Ismail Lagardien ilagardien at yahoo.com
Fri Jun 29 03:08:19 PDT 2012


Completely agree with Wojtek! I was once asked to speak at a meeting in Pittsburgh (World Economics, Global Economics, or something. I really don't recall. it was more than 10 years ago) I spoke on the ways in which globalisation caused sub-national communities to renegotiate almost everything, from their personal and familial identities to choices about their children's material futures. Much of which they did against their will; but... once this process started it becomes difficult to return to "a better world" or an imagined glorified past....

Anyway, I asked a room full of high school students from around the state (i think they were final year students; there were about 250) how many of them wanted to go into manufacturing and industry. Probably five raised their hands. I asked how many of their parents worked in industry. About 100 raised their hands. I then asked how many of their grandparents worked in industry - all of them raised their hands.
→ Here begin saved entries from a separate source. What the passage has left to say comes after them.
Calculated properties

GGA-PBE predicts that Mo2AsP(010) (Pmc21, no. 26) (19.2 Å thin film) has an average nearest-neighbor distance of 2.459 angstrom, a vertical distance between the film's topmost and bottommost nuclei of 17.82 angstrom and a shortest interatomic distance of 2.335 angstrom.
r2SCAN+D4 predicts that C substituting for N in Li4NH (I41/a) (1 in 10) has a total magnetization of the cell of 1 μ_B and a largest single-site spin moment (m_max) of 0.483 μ_B.
GGA-PBE gives S_Te in B1 calcium telluride (sublattice concentration 1/16) a lattice parameter a of 6.355 angstrom, a doped-site bond distance d_avg, averaged over the 6 nearest neighbours of 3.018 angstrom and a relative change in mean atomic volume of -1.803 %.
GGA-PBE predicts that a (11-20) surface slab of GaAlN2 (thickness of about 8 Å, with substitution of the outermost Ga by B) has an average nearest-neighbor distance of 1.736 angstrom, an out-of-plane distance between the outermost atoms of 5.893 angstrom and a distance from a substituted site to the nearest host atom in the film of 1.458 angstrom.
RPBE gives Te_Sb^{0} (next to 6 Te) in a sheet of Bi2Sb2SeTe5 (20-atom supercell) (remark: doubtful) a total magnetization of the cell of 0.236 μ_B and a largest single-site spin moment (m_max) of 0.052 μ_B.
GGA-PBE gives Cl substituting for O in Y2CO (R-3m) (1 in 7) (remark: doubtful: the average over energy may be far from the value at the Fermi level itself, and can even change the other way) an electronic density of states near the Fermi level (within about 0.4 eV) of 0.109 states/eV per atom.
GGA-PBE gives Vac_O^{0} (site 2 of 4) in Ti3MnO8 (P63mc, no. 186) (24-atom supercell) a mean outward displacement of first-shell atoms from the defect site of 0.152 angstrom and a maximum host-atom displacement Δr_max of 0.251 angstrom.
GGA-PBE predicts that YSc3InN5(110) (I4mm, no. 107) (9.2 Å thin film) (remark: doubtful: it includes the strain energy of another functional's geometry) has a surface energy γ of 0.84 J m⁻².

DFT results

We ran SevenNet-l3i5+D3(BJ) (machine-learned potential) on ZrPtP$_{2}$Cl$_{2}$ (Pm, monoclinic) (remark: doubtful: it relaxed to a cell whose proportions differ from the given one's by over 8%) and found that its V/N is 20.4 Å³ per atom.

Someone from the local trade union spoke after me and applauded 

It's a "trick" l learned from someone, and I have applied it to very many of my undergraduate classes in various permutations about from access to electronic gadgets to clothing. Sometimes we forget that undergraduates, at least in most of the US, don't know a world without cellphones and computers that you can carry about. Why, one adult colleague told me that it was inconceivable among children in the US to imagine a world in which they will not have a car by the age of 18, but that's another story.  

Call me old fashioned, but I feel nostalgic seeing images of people actually making things, even if those things are war-machines, as opposed to pushing paper and speculating.